▶ [WHAT NEEDS TO BE DONE] Find the line containing "Relaxed structures: I4/mmm" in the entries below. Restate it and each line after it, word for word, up to and including the line containing "Zn 2.182 8.463 23.284".

▶ [TASK DATA]

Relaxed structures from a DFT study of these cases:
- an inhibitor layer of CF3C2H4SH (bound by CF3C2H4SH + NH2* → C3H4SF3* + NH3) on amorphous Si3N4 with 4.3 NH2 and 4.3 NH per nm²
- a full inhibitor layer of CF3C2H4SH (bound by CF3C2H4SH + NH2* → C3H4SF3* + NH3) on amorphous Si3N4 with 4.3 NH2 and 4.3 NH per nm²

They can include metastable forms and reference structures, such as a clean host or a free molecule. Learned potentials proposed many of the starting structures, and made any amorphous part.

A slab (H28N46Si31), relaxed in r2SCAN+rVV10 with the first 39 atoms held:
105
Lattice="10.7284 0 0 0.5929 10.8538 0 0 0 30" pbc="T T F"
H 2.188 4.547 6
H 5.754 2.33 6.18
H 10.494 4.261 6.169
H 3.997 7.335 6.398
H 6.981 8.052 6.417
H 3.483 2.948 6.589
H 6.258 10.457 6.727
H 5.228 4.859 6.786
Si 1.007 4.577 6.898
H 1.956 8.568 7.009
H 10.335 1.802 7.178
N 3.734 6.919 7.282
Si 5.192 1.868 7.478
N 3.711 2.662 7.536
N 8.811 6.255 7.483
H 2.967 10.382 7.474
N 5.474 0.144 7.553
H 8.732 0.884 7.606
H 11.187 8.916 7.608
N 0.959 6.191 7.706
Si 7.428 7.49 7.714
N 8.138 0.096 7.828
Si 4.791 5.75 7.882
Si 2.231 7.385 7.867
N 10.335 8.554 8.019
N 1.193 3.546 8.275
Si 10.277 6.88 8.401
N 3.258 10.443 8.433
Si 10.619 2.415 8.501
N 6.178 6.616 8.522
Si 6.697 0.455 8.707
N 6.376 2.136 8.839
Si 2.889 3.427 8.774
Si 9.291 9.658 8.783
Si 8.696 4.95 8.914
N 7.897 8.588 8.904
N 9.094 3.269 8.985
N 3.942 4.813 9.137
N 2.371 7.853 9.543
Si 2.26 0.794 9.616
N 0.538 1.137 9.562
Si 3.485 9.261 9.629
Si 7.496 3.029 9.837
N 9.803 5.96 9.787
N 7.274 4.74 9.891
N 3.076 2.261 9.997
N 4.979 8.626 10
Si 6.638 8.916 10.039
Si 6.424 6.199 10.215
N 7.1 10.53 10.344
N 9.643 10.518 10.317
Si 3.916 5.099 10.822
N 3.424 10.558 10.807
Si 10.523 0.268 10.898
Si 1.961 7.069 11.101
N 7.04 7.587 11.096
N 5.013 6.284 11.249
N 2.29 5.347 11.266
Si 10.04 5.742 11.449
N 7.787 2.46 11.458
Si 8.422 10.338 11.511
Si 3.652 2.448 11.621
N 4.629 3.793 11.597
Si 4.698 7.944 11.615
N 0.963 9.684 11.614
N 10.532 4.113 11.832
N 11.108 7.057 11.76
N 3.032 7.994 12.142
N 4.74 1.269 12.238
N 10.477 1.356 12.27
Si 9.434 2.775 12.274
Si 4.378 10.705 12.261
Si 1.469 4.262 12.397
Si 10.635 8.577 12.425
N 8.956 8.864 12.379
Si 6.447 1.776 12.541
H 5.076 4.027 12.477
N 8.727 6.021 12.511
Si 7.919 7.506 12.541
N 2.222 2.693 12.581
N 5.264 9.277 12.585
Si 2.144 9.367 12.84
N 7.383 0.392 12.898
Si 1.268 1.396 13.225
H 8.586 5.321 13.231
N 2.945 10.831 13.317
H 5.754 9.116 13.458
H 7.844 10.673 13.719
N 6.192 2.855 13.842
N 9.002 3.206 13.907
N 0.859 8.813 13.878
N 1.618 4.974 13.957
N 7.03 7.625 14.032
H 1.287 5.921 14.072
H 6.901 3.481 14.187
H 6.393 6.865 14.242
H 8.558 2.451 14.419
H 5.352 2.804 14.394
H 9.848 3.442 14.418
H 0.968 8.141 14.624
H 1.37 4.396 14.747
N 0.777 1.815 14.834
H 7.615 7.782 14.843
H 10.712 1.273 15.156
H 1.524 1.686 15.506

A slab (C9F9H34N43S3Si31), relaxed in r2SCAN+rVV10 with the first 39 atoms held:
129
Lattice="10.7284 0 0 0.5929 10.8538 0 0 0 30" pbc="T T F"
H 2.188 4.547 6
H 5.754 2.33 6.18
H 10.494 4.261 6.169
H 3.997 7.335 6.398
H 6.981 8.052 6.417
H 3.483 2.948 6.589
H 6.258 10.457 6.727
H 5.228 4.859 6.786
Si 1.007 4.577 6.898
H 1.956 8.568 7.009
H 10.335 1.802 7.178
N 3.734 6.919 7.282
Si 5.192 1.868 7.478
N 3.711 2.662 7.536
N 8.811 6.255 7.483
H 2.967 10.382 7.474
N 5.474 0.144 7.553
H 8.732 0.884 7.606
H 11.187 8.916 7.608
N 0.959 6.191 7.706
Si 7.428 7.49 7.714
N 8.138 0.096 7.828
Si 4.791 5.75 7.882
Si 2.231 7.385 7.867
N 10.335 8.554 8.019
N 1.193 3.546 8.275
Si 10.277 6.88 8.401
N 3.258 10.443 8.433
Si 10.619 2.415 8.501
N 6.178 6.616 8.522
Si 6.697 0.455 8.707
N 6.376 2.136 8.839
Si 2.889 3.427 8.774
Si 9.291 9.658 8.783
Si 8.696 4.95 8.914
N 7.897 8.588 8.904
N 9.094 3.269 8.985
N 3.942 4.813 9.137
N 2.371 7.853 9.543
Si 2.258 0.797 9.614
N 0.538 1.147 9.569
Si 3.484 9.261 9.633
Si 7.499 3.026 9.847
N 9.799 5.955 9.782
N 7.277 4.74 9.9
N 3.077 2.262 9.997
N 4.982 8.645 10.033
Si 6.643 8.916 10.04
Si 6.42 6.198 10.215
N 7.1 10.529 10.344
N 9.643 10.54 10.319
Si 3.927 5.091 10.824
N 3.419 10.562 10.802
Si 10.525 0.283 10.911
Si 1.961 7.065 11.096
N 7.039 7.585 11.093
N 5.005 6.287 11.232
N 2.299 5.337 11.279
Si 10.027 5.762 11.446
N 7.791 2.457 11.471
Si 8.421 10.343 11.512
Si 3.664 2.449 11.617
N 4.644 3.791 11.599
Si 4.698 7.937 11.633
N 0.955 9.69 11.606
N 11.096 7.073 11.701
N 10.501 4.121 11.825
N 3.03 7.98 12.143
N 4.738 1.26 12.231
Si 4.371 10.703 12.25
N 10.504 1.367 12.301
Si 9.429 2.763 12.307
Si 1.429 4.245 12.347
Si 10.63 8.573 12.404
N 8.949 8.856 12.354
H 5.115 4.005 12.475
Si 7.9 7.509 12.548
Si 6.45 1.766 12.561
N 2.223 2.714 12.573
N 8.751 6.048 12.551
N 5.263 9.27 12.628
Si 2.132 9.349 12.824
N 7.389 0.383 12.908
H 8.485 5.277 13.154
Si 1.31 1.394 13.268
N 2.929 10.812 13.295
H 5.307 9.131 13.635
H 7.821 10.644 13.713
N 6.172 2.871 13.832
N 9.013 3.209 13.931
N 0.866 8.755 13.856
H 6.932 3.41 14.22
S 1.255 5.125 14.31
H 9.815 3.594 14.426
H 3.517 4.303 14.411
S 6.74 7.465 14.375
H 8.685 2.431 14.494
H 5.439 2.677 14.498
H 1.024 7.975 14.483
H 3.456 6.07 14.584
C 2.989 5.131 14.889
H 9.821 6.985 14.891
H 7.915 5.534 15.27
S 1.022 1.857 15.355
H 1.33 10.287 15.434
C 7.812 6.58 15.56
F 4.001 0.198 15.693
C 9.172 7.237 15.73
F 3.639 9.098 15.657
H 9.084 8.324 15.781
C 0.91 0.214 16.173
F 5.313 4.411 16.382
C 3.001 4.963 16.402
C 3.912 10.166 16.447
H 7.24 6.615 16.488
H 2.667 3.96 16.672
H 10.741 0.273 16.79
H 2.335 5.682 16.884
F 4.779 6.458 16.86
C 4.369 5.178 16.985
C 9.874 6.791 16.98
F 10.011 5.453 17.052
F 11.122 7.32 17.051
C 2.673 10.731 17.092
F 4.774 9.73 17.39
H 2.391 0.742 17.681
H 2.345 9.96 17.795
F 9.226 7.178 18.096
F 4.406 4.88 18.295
--
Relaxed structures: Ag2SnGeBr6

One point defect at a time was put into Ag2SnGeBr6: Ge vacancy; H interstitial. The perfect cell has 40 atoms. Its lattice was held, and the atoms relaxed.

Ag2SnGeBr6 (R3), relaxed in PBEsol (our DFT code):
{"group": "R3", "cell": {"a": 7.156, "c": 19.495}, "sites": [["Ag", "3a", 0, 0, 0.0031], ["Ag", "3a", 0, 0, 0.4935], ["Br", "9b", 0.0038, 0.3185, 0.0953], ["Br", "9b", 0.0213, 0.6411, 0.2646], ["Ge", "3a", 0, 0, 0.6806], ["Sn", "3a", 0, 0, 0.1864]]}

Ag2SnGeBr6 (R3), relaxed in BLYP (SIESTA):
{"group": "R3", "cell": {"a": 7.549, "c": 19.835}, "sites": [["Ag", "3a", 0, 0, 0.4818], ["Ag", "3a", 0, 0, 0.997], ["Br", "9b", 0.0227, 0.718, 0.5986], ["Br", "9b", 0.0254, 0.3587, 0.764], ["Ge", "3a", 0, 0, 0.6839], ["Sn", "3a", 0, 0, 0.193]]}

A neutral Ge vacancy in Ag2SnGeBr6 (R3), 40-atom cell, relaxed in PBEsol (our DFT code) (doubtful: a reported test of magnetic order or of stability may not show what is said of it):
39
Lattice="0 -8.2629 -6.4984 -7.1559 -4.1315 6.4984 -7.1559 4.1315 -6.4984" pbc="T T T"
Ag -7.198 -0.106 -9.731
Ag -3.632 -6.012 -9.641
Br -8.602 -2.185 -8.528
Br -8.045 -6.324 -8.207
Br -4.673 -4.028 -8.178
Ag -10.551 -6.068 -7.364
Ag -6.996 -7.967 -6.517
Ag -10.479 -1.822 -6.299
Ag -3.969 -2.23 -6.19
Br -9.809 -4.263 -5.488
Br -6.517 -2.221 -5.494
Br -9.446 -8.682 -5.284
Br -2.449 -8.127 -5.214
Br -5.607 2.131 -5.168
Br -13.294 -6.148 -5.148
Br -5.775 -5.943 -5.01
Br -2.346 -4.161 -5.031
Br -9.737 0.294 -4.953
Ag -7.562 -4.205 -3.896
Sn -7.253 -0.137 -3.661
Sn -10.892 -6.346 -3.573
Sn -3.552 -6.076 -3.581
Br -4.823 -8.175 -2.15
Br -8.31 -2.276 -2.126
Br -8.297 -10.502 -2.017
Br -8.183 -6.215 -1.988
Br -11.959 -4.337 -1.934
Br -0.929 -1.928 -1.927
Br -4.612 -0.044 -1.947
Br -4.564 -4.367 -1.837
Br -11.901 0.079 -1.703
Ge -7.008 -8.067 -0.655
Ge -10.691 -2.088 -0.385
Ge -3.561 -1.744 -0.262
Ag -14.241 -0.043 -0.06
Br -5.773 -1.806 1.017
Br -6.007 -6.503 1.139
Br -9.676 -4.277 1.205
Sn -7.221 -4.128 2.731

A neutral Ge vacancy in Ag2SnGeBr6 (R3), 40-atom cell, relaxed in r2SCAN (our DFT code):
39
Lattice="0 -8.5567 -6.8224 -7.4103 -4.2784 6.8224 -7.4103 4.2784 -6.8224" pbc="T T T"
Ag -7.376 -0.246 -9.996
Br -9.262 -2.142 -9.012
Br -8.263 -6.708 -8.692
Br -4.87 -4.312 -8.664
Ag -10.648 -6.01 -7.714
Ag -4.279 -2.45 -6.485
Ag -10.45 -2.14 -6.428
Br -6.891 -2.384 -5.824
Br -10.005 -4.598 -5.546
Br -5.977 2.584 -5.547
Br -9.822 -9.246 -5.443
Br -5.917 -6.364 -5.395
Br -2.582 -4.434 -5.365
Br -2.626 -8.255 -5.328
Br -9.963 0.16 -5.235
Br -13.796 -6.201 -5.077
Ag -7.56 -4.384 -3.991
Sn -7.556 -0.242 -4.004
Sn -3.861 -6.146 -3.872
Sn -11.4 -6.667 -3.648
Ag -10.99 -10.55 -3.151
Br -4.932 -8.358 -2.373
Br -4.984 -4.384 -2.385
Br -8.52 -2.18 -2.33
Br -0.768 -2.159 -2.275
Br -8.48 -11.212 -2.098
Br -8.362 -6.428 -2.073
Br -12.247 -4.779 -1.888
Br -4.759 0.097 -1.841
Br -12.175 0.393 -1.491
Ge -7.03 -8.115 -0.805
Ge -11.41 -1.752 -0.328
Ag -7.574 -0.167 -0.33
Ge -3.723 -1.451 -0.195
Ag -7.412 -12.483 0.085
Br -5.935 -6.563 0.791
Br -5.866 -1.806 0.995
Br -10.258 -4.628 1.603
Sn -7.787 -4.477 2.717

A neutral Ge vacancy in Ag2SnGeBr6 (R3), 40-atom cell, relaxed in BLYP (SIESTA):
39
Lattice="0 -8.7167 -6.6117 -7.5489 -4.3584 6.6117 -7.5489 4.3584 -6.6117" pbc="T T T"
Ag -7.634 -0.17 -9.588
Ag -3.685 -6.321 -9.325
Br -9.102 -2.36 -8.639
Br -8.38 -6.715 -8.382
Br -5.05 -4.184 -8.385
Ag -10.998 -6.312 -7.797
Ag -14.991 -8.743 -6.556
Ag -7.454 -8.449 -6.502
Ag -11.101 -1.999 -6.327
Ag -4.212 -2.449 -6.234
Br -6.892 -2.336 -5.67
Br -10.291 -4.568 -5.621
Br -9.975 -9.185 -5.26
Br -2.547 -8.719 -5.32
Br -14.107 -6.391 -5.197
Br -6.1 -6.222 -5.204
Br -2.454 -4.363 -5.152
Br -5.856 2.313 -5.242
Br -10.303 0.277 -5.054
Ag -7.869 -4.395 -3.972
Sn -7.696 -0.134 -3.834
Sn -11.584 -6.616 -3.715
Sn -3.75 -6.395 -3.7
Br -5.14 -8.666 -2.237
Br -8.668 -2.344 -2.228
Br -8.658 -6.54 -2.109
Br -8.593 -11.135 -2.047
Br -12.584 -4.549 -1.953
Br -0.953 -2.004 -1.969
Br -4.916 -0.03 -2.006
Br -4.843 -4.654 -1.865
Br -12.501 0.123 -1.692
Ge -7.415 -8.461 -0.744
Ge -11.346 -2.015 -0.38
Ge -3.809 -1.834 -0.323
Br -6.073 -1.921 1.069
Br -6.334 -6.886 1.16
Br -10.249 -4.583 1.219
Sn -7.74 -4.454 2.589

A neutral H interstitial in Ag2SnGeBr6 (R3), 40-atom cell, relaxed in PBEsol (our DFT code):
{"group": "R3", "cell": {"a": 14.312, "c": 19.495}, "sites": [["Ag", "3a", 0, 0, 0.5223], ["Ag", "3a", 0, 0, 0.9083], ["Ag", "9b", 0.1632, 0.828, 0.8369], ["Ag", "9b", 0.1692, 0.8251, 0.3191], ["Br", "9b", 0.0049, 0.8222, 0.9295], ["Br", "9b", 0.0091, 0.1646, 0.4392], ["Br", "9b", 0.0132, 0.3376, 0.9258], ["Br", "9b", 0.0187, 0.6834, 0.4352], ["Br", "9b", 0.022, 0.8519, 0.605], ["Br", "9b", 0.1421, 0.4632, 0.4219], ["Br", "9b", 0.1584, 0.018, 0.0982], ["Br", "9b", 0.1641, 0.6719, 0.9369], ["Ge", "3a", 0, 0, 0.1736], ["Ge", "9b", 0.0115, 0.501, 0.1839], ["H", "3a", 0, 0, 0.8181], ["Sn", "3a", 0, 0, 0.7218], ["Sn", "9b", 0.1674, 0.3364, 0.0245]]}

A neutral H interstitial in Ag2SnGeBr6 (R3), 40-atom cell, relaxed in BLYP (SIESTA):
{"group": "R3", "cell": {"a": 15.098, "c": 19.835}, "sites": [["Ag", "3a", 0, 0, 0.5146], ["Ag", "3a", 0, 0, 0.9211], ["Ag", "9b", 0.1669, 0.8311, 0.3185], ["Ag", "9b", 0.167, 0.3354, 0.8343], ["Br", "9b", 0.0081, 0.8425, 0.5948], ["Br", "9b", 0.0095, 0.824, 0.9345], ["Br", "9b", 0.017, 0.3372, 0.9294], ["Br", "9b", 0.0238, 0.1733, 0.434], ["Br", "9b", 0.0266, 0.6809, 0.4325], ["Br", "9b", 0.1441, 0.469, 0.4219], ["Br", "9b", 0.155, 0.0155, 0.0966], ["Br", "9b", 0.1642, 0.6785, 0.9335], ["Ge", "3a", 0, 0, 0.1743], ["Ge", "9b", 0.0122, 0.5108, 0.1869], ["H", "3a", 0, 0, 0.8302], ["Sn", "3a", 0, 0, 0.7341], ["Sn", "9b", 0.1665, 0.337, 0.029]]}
--
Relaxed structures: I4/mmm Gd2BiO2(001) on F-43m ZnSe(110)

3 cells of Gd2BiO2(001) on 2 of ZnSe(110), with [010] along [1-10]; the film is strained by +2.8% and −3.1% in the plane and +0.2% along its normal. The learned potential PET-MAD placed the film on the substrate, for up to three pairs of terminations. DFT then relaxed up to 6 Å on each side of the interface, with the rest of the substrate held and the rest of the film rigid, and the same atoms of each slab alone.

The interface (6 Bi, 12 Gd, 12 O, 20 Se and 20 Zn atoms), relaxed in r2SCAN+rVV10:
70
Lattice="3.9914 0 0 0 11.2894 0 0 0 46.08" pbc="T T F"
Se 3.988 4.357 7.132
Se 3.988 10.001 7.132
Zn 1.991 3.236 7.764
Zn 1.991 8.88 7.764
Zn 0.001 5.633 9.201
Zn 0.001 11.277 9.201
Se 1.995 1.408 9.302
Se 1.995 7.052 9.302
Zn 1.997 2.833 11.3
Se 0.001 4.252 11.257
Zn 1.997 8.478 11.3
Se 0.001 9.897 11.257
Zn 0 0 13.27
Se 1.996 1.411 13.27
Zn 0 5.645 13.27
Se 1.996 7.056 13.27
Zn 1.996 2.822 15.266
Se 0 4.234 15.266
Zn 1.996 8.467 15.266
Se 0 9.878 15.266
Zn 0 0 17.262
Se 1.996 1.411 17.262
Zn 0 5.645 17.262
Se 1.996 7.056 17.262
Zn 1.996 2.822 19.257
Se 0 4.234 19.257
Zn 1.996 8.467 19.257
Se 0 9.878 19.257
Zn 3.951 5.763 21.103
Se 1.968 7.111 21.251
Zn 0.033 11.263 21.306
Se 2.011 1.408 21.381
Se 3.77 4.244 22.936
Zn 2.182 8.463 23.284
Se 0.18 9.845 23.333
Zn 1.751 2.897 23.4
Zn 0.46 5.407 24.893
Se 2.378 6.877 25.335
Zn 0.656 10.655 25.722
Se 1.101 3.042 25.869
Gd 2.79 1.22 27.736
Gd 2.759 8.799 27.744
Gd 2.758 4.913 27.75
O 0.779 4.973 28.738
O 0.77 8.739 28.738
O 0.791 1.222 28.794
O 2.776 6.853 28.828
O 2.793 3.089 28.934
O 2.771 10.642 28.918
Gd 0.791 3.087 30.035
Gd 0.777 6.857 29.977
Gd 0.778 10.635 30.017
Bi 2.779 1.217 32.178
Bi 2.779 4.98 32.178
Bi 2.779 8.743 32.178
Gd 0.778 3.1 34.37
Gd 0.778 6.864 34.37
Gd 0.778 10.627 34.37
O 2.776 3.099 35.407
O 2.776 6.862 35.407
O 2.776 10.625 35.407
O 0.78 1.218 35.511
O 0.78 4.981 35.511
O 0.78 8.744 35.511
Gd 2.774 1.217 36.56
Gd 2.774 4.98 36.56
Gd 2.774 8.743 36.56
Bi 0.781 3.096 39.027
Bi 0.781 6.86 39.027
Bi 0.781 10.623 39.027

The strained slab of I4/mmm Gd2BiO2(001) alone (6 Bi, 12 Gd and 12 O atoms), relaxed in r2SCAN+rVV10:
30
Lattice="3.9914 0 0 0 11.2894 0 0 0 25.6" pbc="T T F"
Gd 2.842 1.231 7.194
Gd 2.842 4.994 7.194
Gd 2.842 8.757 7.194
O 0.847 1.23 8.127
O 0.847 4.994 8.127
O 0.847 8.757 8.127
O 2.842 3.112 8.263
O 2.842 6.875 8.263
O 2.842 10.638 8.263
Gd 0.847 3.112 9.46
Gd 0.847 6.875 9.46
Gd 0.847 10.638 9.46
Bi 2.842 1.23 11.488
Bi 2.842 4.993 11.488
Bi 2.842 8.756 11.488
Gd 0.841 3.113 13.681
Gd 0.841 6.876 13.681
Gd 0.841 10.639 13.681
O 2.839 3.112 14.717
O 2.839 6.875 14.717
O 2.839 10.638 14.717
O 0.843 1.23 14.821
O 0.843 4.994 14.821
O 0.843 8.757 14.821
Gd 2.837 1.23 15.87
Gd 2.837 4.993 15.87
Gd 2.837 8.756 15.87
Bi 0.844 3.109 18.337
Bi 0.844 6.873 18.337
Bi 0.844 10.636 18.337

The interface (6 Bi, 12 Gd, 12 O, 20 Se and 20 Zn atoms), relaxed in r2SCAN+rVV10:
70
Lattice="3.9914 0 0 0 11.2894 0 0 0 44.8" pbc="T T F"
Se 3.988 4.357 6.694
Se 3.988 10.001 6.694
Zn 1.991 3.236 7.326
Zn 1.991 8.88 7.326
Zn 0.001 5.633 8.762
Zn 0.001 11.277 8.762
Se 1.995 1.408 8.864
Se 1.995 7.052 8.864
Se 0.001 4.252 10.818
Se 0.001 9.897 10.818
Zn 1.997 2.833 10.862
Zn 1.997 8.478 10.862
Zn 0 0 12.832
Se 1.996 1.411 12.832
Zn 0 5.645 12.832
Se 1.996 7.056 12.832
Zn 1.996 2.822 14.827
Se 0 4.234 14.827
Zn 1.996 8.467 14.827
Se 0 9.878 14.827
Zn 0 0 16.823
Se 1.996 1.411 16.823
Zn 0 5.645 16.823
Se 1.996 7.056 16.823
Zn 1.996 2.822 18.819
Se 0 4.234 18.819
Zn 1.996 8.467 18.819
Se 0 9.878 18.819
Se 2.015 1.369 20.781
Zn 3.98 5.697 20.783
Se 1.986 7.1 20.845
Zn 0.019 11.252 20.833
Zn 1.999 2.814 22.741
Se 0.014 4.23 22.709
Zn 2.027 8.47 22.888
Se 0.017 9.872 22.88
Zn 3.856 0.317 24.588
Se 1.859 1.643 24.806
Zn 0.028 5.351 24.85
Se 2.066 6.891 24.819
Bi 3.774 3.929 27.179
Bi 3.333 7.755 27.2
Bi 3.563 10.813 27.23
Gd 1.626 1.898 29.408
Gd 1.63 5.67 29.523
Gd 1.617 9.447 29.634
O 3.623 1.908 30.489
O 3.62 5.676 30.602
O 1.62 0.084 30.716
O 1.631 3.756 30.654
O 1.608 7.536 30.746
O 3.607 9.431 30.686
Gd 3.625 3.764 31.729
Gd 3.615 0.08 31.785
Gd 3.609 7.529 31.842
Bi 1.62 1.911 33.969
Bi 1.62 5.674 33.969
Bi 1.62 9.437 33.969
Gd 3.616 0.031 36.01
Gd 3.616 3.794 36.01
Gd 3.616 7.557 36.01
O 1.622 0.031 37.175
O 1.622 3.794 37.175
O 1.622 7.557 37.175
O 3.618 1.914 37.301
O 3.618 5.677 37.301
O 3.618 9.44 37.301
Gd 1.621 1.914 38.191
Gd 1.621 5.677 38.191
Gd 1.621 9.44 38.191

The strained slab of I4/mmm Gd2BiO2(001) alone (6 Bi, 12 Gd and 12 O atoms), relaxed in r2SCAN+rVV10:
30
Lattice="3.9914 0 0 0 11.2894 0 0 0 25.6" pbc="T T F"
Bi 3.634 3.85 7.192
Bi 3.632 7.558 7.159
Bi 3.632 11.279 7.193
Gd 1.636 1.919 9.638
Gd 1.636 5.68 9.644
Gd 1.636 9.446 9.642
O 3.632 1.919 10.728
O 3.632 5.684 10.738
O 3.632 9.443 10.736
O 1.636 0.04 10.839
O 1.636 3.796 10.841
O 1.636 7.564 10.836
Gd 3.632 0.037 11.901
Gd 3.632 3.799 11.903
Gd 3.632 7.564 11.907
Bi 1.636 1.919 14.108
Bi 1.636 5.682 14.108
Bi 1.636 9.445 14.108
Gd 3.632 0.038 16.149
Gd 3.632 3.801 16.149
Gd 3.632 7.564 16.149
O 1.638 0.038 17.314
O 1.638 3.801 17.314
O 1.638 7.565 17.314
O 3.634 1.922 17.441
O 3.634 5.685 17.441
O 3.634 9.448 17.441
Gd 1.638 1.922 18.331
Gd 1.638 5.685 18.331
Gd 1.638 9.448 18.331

▶ [FINISHED EXERCISE]
Relaxed structures: I4/mmm Gd2BiO2(001) on F-43m ZnSe(110)

3 cells of Gd2BiO2(001) on 2 of ZnSe(110), with [010] along [1-10]; the film is strained by +2.8% and −3.1% in the plane and +0.2% along its normal. The learned potential PET-MAD placed the film on the substrate, for up to three pairs of terminations. DFT then relaxed up to 6 Å on each side of the interface, with the rest of the substrate held and the rest of the film rigid, and the same atoms of each slab alone.

The interface (6 Bi, 12 Gd, 12 O, 20 Se and 20 Zn atoms), relaxed in r2SCAN+rVV10:
70
Lattice="3.9914 0 0 0 11.2894 0 0 0 46.08" pbc="T T F"
Se 3.988 4.357 7.132
Se 3.988 10.001 7.132
Zn 1.991 3.236 7.764
Zn 1.991 8.88 7.764
Zn 0.001 5.633 9.201
Zn 0.001 11.277 9.201
Se 1.995 1.408 9.302
Se 1.995 7.052 9.302
Zn 1.997 2.833 11.3
Se 0.001 4.252 11.257
Zn 1.997 8.478 11.3
Se 0.001 9.897 11.257
Zn 0 0 13.27
Se 1.996 1.411 13.27
Zn 0 5.645 13.27
Se 1.996 7.056 13.27
Zn 1.996 2.822 15.266
Se 0 4.234 15.266
Zn 1.996 8.467 15.266
Se 0 9.878 15.266
Zn 0 0 17.262
Se 1.996 1.411 17.262
Zn 0 5.645 17.262
Se 1.996 7.056 17.262
Zn 1.996 2.822 19.257
Se 0 4.234 19.257
Zn 1.996 8.467 19.257
Se 0 9.878 19.257
Zn 3.951 5.763 21.103
Se 1.968 7.111 21.251
Zn 0.033 11.263 21.306
Se 2.011 1.408 21.381
Se 3.77 4.244 22.936
Zn 2.182 8.463 23.284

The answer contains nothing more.